The third-party aspects also change the calculations for a subpoena, because the third party holding the data has only indirect and second-order interests in attempting to quash even the flimsiest request. (They might not want to spend the money on an infrastructure for compliance, or they might think, in the few competitive situations left, that a reputation for too-easy compliance will lose them subscribers, but otherwise why buy trouble?)
Posted by: paul | June 19, 2007 at 10:55 AM
Can George Soros' Open Society be far off?
Posted by: Joan A. Conway, | June 19, 2007 at 01:46 PM
When sending an e-mail, it is generally intended for review by a person or company of your choice. When you postal mail a letter to someone, you are not expecting (and would not desire) a multitude of unknown persons to open your letter and read or photocopy it's contents. E-mails should have the same expectations.
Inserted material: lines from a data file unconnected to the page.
Task: estimate the r2SCAN result for La₂Rh₄GaSn₃ (C222, No. 21).
Answer: cell parameter a 6.307 Å, cell length b 6.309 Å and c-axis length 10.63 Å

Q: What does HLE17 give for the (11-20) surface of Ag2PdSn (P-6m2) (7.5 Å film)?
A: The computed Eg is 0.00 eV.

Task: estimate the MACE-MPA-0 (machine-learned potential) result for ordered Hf₀.₇₅Zr₀.₂₅O₂ (I4̄2m, No. 121).
Answer: V/N 11.4 Å³/atom

Task: estimate the PET-MAD-S 1.6 (machine-learned potential) result for the (100) surface plane of Sn₃Ge₄ (C2/m, No. 12) (14.1 Å slab, dangling bonds saturated with H).
Answer: excess energy per unit surface area vs. the bulk and free H₂ molecules 0.505 J/m^2

Task: estimate the HSE06 result for BaFeS2O8 (P-3).
Answer: computed HOMO-LUMO gap 3.917 eV and largest on-site spin moment 3.633 μ_B

Q: What does LDA give for the (100) surface plane of MgAl₂GeN₄ (I4̄2m, No. 121) (film thickness 11.3 Å) (remark: doubtful: it includes the strain energy of another functional's geometry)?
A: The surface energy γ is 3.81 J/m^2.

Q: What does MACE-MPA-0 (machine-learned potential) give for the point defect Rb_{Sr} in Sr₂Cu₃O₅ (Cmmm, No. 65) (1 in every 8 substituted)?
A: The substitutional energy is 3.78 eV.

Q: What does WC give for the point defect C_{N} (site 1 of 3) in Ta₃V₂N₅ (P6̄m2, No. 187) (1 in every 20 substituted)?
A: The near-Fermi-level density of states (DOS, window half-width ≈ 0.4 eV) is 0.254 states/eV per atom.

Q: What does rSCAN give for Hf₃Cu₄Ge₂ (P6̄2m, No. 189) (remark: doubtful: it includes the strain energy of another functional's geometry)?
A: The heat of formation is -0.47 eV atom⁻¹.

Q: What does N12-SX give for the (001) surface of KCN (Pmmn) (15.8 Å film)?
A: The electron affinity χ is 1.00 eV.

Q: What does r2SCAN give for the (110) surface plane of Fe₅Al₄Si (P4/mmm, No. 123) (film thickness 8.0 Å)?
A: The net spin moment is 0.91 Bohr magnetons per atom.

Q: What does HSE06 give for the point defect Va_{Ga}[0] in BaAu₂AgGa (I4̄m2, No. 119) (25-atom host supercell, chemical potentials taken from the elemental phases) (remark: doubtful: it includes the strain energy of another functional's geometry)?
A: The E_form is 0.76 eV.

Task: estimate the optPBE-vdW result for Ti₂TaZn₆ (P6/mmm, No. 191) (remark: doubtful: it includes the strain energy of another functional's geometry).
Answer: heat of formation -0.09 eV atom⁻¹

Task: estimate the PBEsol result for the point defect Si_{Al} in TiMo₅Al₂ (P4̄m2, No. 115) (1 in every 8 substituted).
Answer: near-Fermi-level density of states (DOS, window half-width ≈ 0.4 eV) 0.590 states/eV per atom

Task: estimate the PBEsol result for the (010) surface of Rb2NaMnO4 (P21/m) (8.9 Å film).
Answer: electron affinity χ 2.73 eV

Task: estimate the PBEsol result for the point defect Zn_{Ga} in ScIrGa (Pnma, No. 62) (1 in every 8 substituted).
Answer: near-Fermi-level density of states (DOS, window half-width ≈ 0.4 eV) 0.537 states/eV per atom

Task: estimate the r²SCAN+D4 result for the (110) surface of Ba8ZnGa2 (C2/m) (11.0 Å film).
Answer: surface energy γ 0.47 J/m^2

Q: What does r2SCAN give for Sc₂FeRuCo₄C₂ (I4/mmm, No. 139)?
A: The net spin moment is 0.41 Bohr magnetons per atom.

Task: estimate the TASK result for the point defect Va_{Zr}[0] in SrBi₂ZrO₆ (R3, No. 146) (periodic cell with 40 atoms) (remark: doubtful).
Answer: computed widest gap in the density of states around EF 2.102 eV

Task: estimate the OFR2 result for Na₆TeSeH₂ (Fm3̄m, No. 225).
Answer: V/N 18.7 Å³/atom

Task: estimate the LDA result for the (110) surface plane of B1 PbS (film thickness 10.4 Å) (remark: doubtful: it includes the strain energy of another functional's geometry).
Answer: surface energy γ 0.64 J/m^2

Task: estimate the r2SCAN result for the point defect Fᵢ[0] in MgVF₆ (R3̄, No. 148) (periodic cell with 32 atoms).
Answer: greatest distance moved by any host atom 1.084 Å

Task: estimate the r²SCAN+D3(BJ) result for the point defect Nᵢ[0] in Y₃PdAuAgIn₃ (P3, No. 143) (periodic cell with 27 atoms).
Answer: near-Fermi-level density of states (DOS, window half-width ≈ 0.4 eV) 0.390 states/eV per atom

Task: estimate the r²SCAN+D3(BJ) result for a sheet of Hf2S3Se (Pm) (1 layer).
Answer: cleaving energy 0.33 J/m^2

Task: estimate the r²SCAN+SOC result for the (010) surface plane of Mo₂Si₃C₅ (Imm2, No. 44) (film thickness 7.6 Å) (remark: doubtful: it includes the strain energy of another functional's geometry).
Answer: surface energy γ 1.41 J/m^2

Q: What does HSE06 give for the (100) surface plane of ordered Cd₀.₈Hg₀.₂Te (I4̄m2, No. 119) (film thickness 9.2 Å)?
A: The computed Eg is 1.89 eV.
Experiment gives bulk Cd0.8Hg0.2Te (alloy, F-43m) a band gap of 1.05 eV (300 K, optical transmission).

Task: estimate the r²SCAN+SOC result for As substituting for Si in MgLaPdSi2 (I-4m2) (1 in 10) (remark: doubtful: it includes the strain energy of another functional's geometry).
Answer: substitutional energy -0.72 eV

Q: What does r2SCAN give for Bi₆Se₄S₂Te₃ (P1̄, No. 2)?
A: The hole effective mass (harmonic mean over directions) is 0.749 m₀.

Q: What does r2SCAN give for Ir substituting for V in D022 VAl3 (I4/mmm) (1 in 9)?
A: The near-Fermi-level density of states (DOS, window half-width ≈ 0.4 eV) is 0.271 states/eV per atom.

Task: estimate the PBEsol result for a film with its surfaces parallel to the (100) planes of SrFeCoSi₂ (≈12 Å thick, Sr → Ba substitution at the outermost Sr sites).
Answer: work function Φ 3.46 eV

Task: estimate the LDA result for the (101̄0) surface plane of K₂NbCl₆ (P3̄m1, No. 164) (film thickness 11.9 Å) (remark: doubtful: it includes the strain energy of another functional's geometry).
Answer: surface energy γ 0.15 J/m^2

Task: estimate the PBEsol result for LaRhPdGa₂ (P4/nmm, No. 129).
Answer: bulk modulus B0 119 GPa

I dont know anyone who would knowingly sign on with an e-mail provider that would specialize in distributing your e-mails to thousands of people so they could read them, and that you would agree to that up front. So clearly, we have an expectation of privacy with our mail and our e-mails. E-mails are simply "inaudible communications" that should enjoy the same protections that telephone conversations and postal mail have. We need to stop being duped by the argument that e-mails transmission method somehow makes it ok that we should not have an expectation of privacy because it travels through so many places and we seemingly have no control over it.
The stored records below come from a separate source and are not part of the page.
crystal  space group  system  method  remark  result  observed
ZrCu2Cd  Fm-3m  -  PBE  -  lattice constant a 6.404 Å; density 8.363 g/cm³; mean distance to the nearest neighbour 2.773 Å; shortest distance between two atoms 2.773 Å  -
GaAl3O6  R3  neutral H interstitial, 40-atom cell, from the pure elements  PBEsol  -  formation energy 3.7 eV  -
tetragonal Na4IrO4  I4/m, no. 87  (001) face, 4.8 Å film  PBE  doubtful  net magnetic moment 0.3 μB/atom  -
orthorhombic ZrMo2N3  Cmc2_1, no. 36  -  PBEsol  -  volume 11 Å³/atom  -
cubic RuCoNiAl  F-43m, no. 216  neutral Al on the Ni site (Al_Ni), 32-atom cell, from the pure elements  MACE-MPA-0 (machine-learned potential)  -  formation energy -1.7 eV  -
orthorhombic CoPdGe2  Pmn2_1, no. 31  (100) face, 10.2 Å film  PBE  doubtful: it includes the strain energy of another functional's geometry  surface energy 1.4 J/m2  -
hexagonal Sr2AgAuBi2  P-6m2, no. 187  -  PET-OMAD-S (machine-learned potential)  without LO-TO splitting  highest zone-center phonon frequency 144 cm-1  -
NaCl-type AlAs  -  neutral As on the Al site (As_Al), 54-atom cell  vdW-DF-cx  doubtful  density of states within about 0.4 eV of the Fermi level 0.326 states/eV per atom  -
K2Te  Fm-3m  -  PBEsol  doubtful: it includes the strain energy of another functional's geometry  formation energy -1.0 eV/atom  -
tetragonal Li4BaN2  I4_1/amd, no. 141  (110) face, 5.5 Å film  PET-OMat-S (machine-learned potential)  -  surface energy 0.8 J/m2  -
monoclinic PtCu3Sn4  P2/m, no. 10  Zn substituting for Cu (Zn_Cu) (site 3 of 3), 16.7% Zn  PBE  -  density of states within about 0.4 eV of the Fermi level 0.391 states/eV per atom  -
trigonal ordered ZnSe0.5Te0.5  P3m1, no. 156  neutral Te vacancy (V_Te) (site 1 of 3), 36-atom cell, from the pure elements  PBE  -  formation energy 2.8 eV  -
trigonal Sc2InN3  P-3m1, no. 164  (10-10) face, 8.4 Å film  rev-vdW-DF2  -  electron affinity 3.8 eV  -
rhombohedral CrZnTe2  R-3m, no. 166  (11-20) face, 3.9 Å film  LDA  not the ground state  computed band gap 0.0 eV  -
orthorhombic MgCd2SSe2  Imm2, no. 44  As substituting for S (As_S), under -1.2% of biaxial strain in the (001) plane (on the ordered crystal's own axes), 1 in 5  HSE06  -  computed widest gap near the Fermi level 1.161 eV; largest spin moment on one atom 0.261 μB  -
orthorhombic PdNiZn2  Pmmm, no. 47  (110) face, 8.6 Å film  r2SCAN  -  work function 4.7 eV  -
orthorhombic CuAl4  Immm, no. 71  (001) face, 7.0 Å film  revPBE  -  density of states within about 0.2 eV of the Fermi level 0.430 states/eV per atom  -
monoclinic VSnSe4  C2/m, no. 12  2D sheet, 1 layer  PBEsol  doubtful  spin polarisation near the Fermi level 59.02 %  -
monoclinic HfO2  -  (001) face, 7.8 Å film  HSE06@PBE  -  electron affinity 2.4 eV  HfO2 (phase not stated): electron affinity = 2.5 eV
tetragonal In2GaSn3  I-4m2, no. 119  -  PET-OMAD-S (machine-learned potential)  doubtful: the cell and its end members may not have kept one structure  energy of mixing from GaSn and InSn in the I-4m2 structure 11.04 meV/atom  -
monoclinic ordered Al0.375Ga0.625As  Cm, no. 8  -  MACE-MPA-0 (machine-learned potential)  -  volume 24 Å³/atom  -
rhombohedral TlBiSeTe  R3m, no. 160  (11-20) face, 8.7 Å film  LDA  -  ionization energy 4.8 eV  -
hexagonal BN  P-6m2, no. 187  C substituting for N (C_N) (site 2 of 2), 4.17% C  r2SCAN  -  net spin moment of the cell 1 μB; largest spin moment on one atom 0.318 μB  -
H2Zn4AsPO10  P1  -  r2SCAN  -  computed band gap 3.4 eV  -
orthorhombic NbMoGe4  Pmc2_1, no. 26  Sn substituting for Ge (Sn_Ge) (site 1 of 4), 12.5% Sn  LDA (VWN)  -  density of states within about 0.4 eV of the Fermi level 0.399 states/eV per atom  -
NiAs-type CrSb  P63/mmc  (11-20) surface, 6.0 Å film  LDA  -  work function 4.6 eV  -
trigonal CdHgBe2S4  P3m1, no. 156  (11-20) face, 5.6 Å film  r2SCAN+D3(BJ)-ATM  doubtful: it includes the strain energy of another functional's geometry  surface energy 0.3 J/m2  -
1T-PtSe2  P-3m1  sheet, 2 layers  MS2  -  ionization energy 5.0 eV  -
orthorhombic ordered K0.6Na0.4Cl  Immm, no. 71  (010) face, 12.1 Å film  PBEsol  -  ionization energy 6.3 eV  -
trigonal HfZr2CN2  P3m1, no. 156  neutral Hf vacancy (V_Hf), 24-atom cell, from the pure elements  PBEsol  -  formation energy 5.8 eV  -
monoclinic Ti4N4SO  Cm, no. 8  -  AM05  doubtful  hole mass (harmonic mean over directions) 3.210 m_e  -
ScInO3  R-3  (0001) surface, 4.8 Å film  HSEsol  -  ionization energy 6.3 eV  -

Posted by: DigitalCommando | June 27, 2007 at 09:51 AM
I am bit late with my comments, however, I wonder if someone who understands what the Sixth Circuit was doing here can answer my question. It appeared to me that the court relied on US v. Simons to say that a user's reasonable expectation of privacy may be extinguished by a user agreement which explicitly provides that emails and other files will be monitonered or audited. My understanding was that Simons applied to service provider functions and duties, where monitoring, auditing and inspecting are allowed for the protection of and to ensure an employee's appropriate use of an employer's computer network/system. In Warshak, the acquisition of email content and other information was done at the request of a law enforcement agency. This activity includes the identification and targeting of a person as a subject of investigation for crimnal prosecution. This differs from the service provider's function and purpose. Should that distinction not make a difference under the fourth amendment?
If I understand the court's opinion correctly, I agree the Miller line of cases should not apply to electronic communications; but then to say law enforcement agencies can get around the fourth amendment simply by an ISP's use of a banner or user agreement, seem to fly in the face of societal expectation of what is private and what is not. Please help.